The philosopher George Santayana once famously said, “Those who cannot remember the past are condemned to repeat it.” Recent experience suggests that those of us who can remember get to relive history as well.
Over the last five mayors, we’ve seen at least four periods of determined crackdown on homeless encampments. The best, to paraphrase Yeats, have lacked all conviction. The worst have been filled with passionate intensity.
Meanwhile, the numbers of homeless people in Seattle, living both inside and out, have only risen. The growth in unsheltered homelessness over the past two years alone has exceeded 40 percent.
One low point came in 2008, when former Mayor Greg Nickels’ administration tried to bully the Church Council of Greater Seattle out of hosting Nickelsville with threats of a daily fine.
While attacking homeless people and their faith allies probably ranks somewhere behind incompetent snow removal on the public outrage meter, it wasn’t exactly wise. Nickels lost his re-election bid during the primary.
Turns out — what with all the affordable housing loss and increased economic vulnerability — that beating up on homeless folks doesn’t always sell like it used to.
Another, more recent, policy nadir occurred this year, with Mayor Ed Murray’s passage of a state of emergency on homelessness.
This initiative, heralded at the time as a bold statement of resolve, was mostly about centralizing control over campsite clearance policy before a new, more progressive Seattle City Council could interfere.
Attempts to warn the mayor that this would undermine his credibility with advocates and service providers were brusquely ignored. Murray has gone his own way on homelessness at considerable political cost
The city of Seattle has had ample opportunity to prove that current approaches to homeless encampments work. They have failed. Miserably.
During a recent city briefing, Finance and Administrative Services Operations Director Chris Potter admitted that 95 percent or so of swept campers either come back to the same spot or another that’s fairly adjacent.
This is to say, a great deal of expense and inconvenience has achieved very little. Here’s why:
Under existing practices, groupings of three tents or more are subject to an inconsistently applied set of rules that disrupt the lives of campers without, for the most part, offering much of anything better.
If people are camped out in less than groups of three, the city can just kick people out and take their stuff without observing any protocols at all. If a given area has been repeatedly posted for campsite removal, no notice is necessary.
Rules for saving and storing personal property have been observed mostly in the breach. Abysmally low rates of property return suggest that this system is both punitive and broken.
Many offered services don’t meet the actual needs people have. The hours are too limited. No storage is provided. Loved ones are excluded, and judgments abound. Camping out in the dirt, where at least you’re generally left alone, feels like a better option.
To many, the majority of existing shelter feels worse that camping outdoors. In most shelters, there’s too much noise, too many biting bugs and not enough personal freedom. The core issue, a radical shortage of affordable housing options, continues to worsen.

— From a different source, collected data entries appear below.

- Ti2Rh5Ge (space group Pbam): r²SCAN real part of the dielectric constant at a wavelength of 633 nm 19, imaginary part of the relative permittivity at 633 nm 34
- AuIn5Se8 (space group C2): r2SCAN + SOC electronic band gap at the r2SCAN+SOC level 0.25 eV
- SrMoN3 (space group P1): r²SCAN energy spacing of the two uppermost valence bands 0.54 eV
- Y8NiAl3 (space group P63mc): r²SCAN yttrium 4d density of states at the Fermi energy per eV per yttrium atom 0.68, nickel 3d density of states at the Fermi energy per eV per nickel atom 0.29, aluminum 3p density of states at the Fermi energy per eV per aluminum atom 0.28
- Ca2ScPd5Zn2 (space group P4/mbm): r²SCAN plasma frequency 3.90 eV, vF,rms 5.46 ×10⁵ m/s, product of electrical resistivity ρ and carrier mean free path λ 18.8 ×10⁻¹⁶ Ω m², ωp,min 3.30 eV, largest principal plasma frequency 4.89 eV, ρ0λ along the best axis 12.9 ×10⁻¹⁶ Ω m²
- cubic potassium magnesium trichloride: r2SCAN shifted to the HSE06 gap E_onset (direct absorption, α = 10/μm) 7.41 eV, coefficient of direct absorption for 589 nm light 0.00 per μm, ideal solar cell efficiency for a 0.5 μm thick absorber with direct absorption only 0.0 %
- La2Rh3Ir (space group R-3m): r²SCAN imaginary part of the interband dielectric function at 0.5 eV 68, imaginary part of the interband dielectric function at 0.75 eV 62, imaginary part of the interband dielectric function at 1 eV 53, imaginary part of the interband dielectric function at 1.25 eV 55, imaginary part of the interband dielectric function at 1.5 eV 47, imaginary part of the interband dielectric function at 2 eV 25
- Y4N3S (space group P63/mmc): HSE calculated band gap 0.00 eV
- Na3NpO4(OH)2·6H2O (space group C2/c): r2SCAN + SOC VB spin splitting 0.00 meV, coefficient α of the SOC-induced valence-band spin splitting 0.00 eV Å, SOC-induced conduction-band spin splitting 0.00 meV, CB spin-splitting coefficient α 0.00 eV Å
- C13H20BNO2 (space group P-1): r2SCAN+rVV10 formation energy -0.26 eV atom⁻¹
- Ca2RuN3 (space group Cmce): r²SCAN mean atomic volume 14.5 Å^3/atom
- MgMn2Pd5 (space group I4/mmm): r²SCAN B0 140 GPa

Finally, when you’ve been chased around from camp to camp and had your stuff stolen and thrown away time and again, “I’m from the city, and I’m here to help!” simply lacks credibility.
And no one, it seems, is accountable. The city does what it wants, when it wants, without having to answer to hardly anyone.
Seattle’s sweeps policy, as it exists, is a mindless scorched-earth campaign that does more damage than good. And homeless people’s resistance resembles nothing so much as a determined guerrilla army, digging in against technocratic carpet-bombing for their very survival.
We can do so much better than this.
A sane encampments policy builds on the city’s commitment to housing-first and person-centered approaches to homelessness.
It ups our public health game to provide toilets, trash removal and other harm-reduction measures for the benefit of everyone.
It builds relationships with those who live outside by not disrupting their lives more than necessary. If an encampment is not a health or safety hazard, it should be left alone until better options are available.
The most determined opponents of the encampment legislation, now awaiting action in City Council, are filled with passionate intensity, but they’re short on solutions. They have resisted the middle ground. And they don’t seem to care who gets hurt.
It’s time to try something new. Call the City Council today and ask them to pass Council Bill 118794.